• **What to produce**
Please restate the material below word for word, from the first line through the one that contains "rhombohedral MgHgIrCu3 in", inclusive.
- - -
Simulation summary

[DFT-r2SCAN] CrB2 (chromium diboride) in Pbam, no. 55: maximum on-site magnetic moment = 2.77 μB, spontaneous magnetization = 0.00 T, absolute DOS spin polarization at EF = 0.00 %; vs experiment: CrB2 (P6/mmm): ordered moment = 0.5 μB (for Cr, in a cycloidal order, by neutron scattering, on a very thin sample)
First-principles data

hexagonal Ga2S3 in P61, -1% biaxial strain in the (0001) plane; MACE-MPA-0 (machine-learned potential); volume: 23 Å³ per atom [measured: unstrained Ga2S3 (Cc): volume = 21.34 Å³/atom (294 K, diffraction)]
cubic ScNbCo4 in F-43m, cubic, (110) plane strained biaxially by +2%; PET-OMat-S (machine-learned potential); volume: 13 Å³ per atom
cubic Hf4Ir4Bi3Sb in P-43m, cubic; hybrid DFT (HSE06); volume: 22 Å³ per atom
orthorhombic SnGeSi6 in Pmm2, orthorhombic, under 4 GPa pressure; MS2; volume: 21 Å³ per atom
cubic Sn4O in Pm-3m, cubic; TM; volume: 22 Å³ per atom
Zr2TiIr2In3 in Amm2; HSE03; volume: 19 Å³ per atom
alpha-Bi2O3 in P21/c; CHGNet 0.3.0+D3(BJ) (machine-learned potential) (remark: doubtful: it relaxed to a cell whose proportions differ from the given one's by over 8%); volume: 16 Å³ per atom [measured: volume = 16.51 Å³/atom (diffraction)]
rhombohedral MgHgIrCu3 in R3m, rhombohedral; r2SCAN+rVV10; volume: 15 Å³ per atom
monoclinic strontium orthoplumbate in P2_1/m, monoclinic, under 4 GPa pressure; MACE-MPA-0 (machine-learned potential); volume: 18 Å³ per atom [measured: Sr2PbO4 (Pbam) at ambient pressure: volume = 15.47 Å³/atom (diffraction)]
rhombohedral CsNCO in R3m, rhombohedral; DFT (PBEsol); volume: 26 Å³ per atom
orthorhombic Cs2AgAuTiS4 in C222, orthorhombic, under 1 GPa pressure; PET-OMAD-S (machine-learned potential); volume: 26 Å³ per atom
CaAsH in P21/m; PBEsol0+SOC; volume: 19 Å³ per atom
half-Heusler ZrRhBi; DFT (PBEsol); volume: 21 Å³ per atom
Li2IBr in I-42d; DFT (r2SCAN); volume: 29 Å³ per atom
WTlOI2Br2 in C2/m; vdW-DF3-opt2; volume: 29 Å³ per atom
Ba2AsP7 in P1; PET-OMAD-S (machine-learned potential); volume: 25 Å³ per atom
Formula, Space group, measured, Theory, Computed smallest direct gap [eV]
CdI2, "R-3m, No. 166", "CdI2 (P63mc): smallest direct gap 3.8 eV (at an unstated temperature, by optical reflectivity, on a single crystal)", MS0, 2.734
- - -
• **Written solution**
Simulation summary

[DFT-r2SCAN] CrB2 (chromium diboride) in Pbam, no. 55: maximum on-site magnetic moment = 2.77 μB, spontaneous magnetization = 0.00 T, absolute DOS spin polarization at EF = 0.00 %; vs experiment: CrB2 (P6/mmm): ordered moment = 0.5 μB (for Cr, in a cycloidal order, by neutron scattering, on a very thin sample)
First-principles data

hexagonal Ga2S3 in P61, -1% biaxial strain in the (0001) plane; MACE-MPA-0 (machine-learned potential); volume: 23 Å³ per atom [measured: unstrained Ga2S3 (Cc): volume = 21.34 Å³/atom (294 K, diffraction)]
cubic ScNbCo4 in F-43m, cubic, (110) plane strained biaxially by +2%; PET-OMat-S (machine-learned potential); volume: 13 Å³ per atom
cubic Hf4Ir4Bi3Sb in P-43m, cubic; hybrid DFT (HSE06); volume: 22 Å³ per atom
orthorhombic SnGeSi6 in Pmm2, orthorhombic, under 4 GPa pressure; MS2; volume: 21 Å³ per atom
cubic Sn4O in Pm-3m, cubic; TM; volume: 22 Å³ per atom
Zr2TiIr2In3 in Amm2; HSE03; volume: 19 Å³ per atom
alpha-Bi2O3 in P21/c; CHGNet 0.3.0+D3(BJ) (machine-learned potential) (remark: doubtful: it relaxed to a cell whose proportions differ from the given one's by over 8%); volume: 16 Å³ per atom [measured: volume = 16.51 Å³/atom (diffraction)]
rhombohedral MgHgIrCu3 in R3m, rhombohedral; r2SCAN+rVV10; volume: 15 Å³ per atom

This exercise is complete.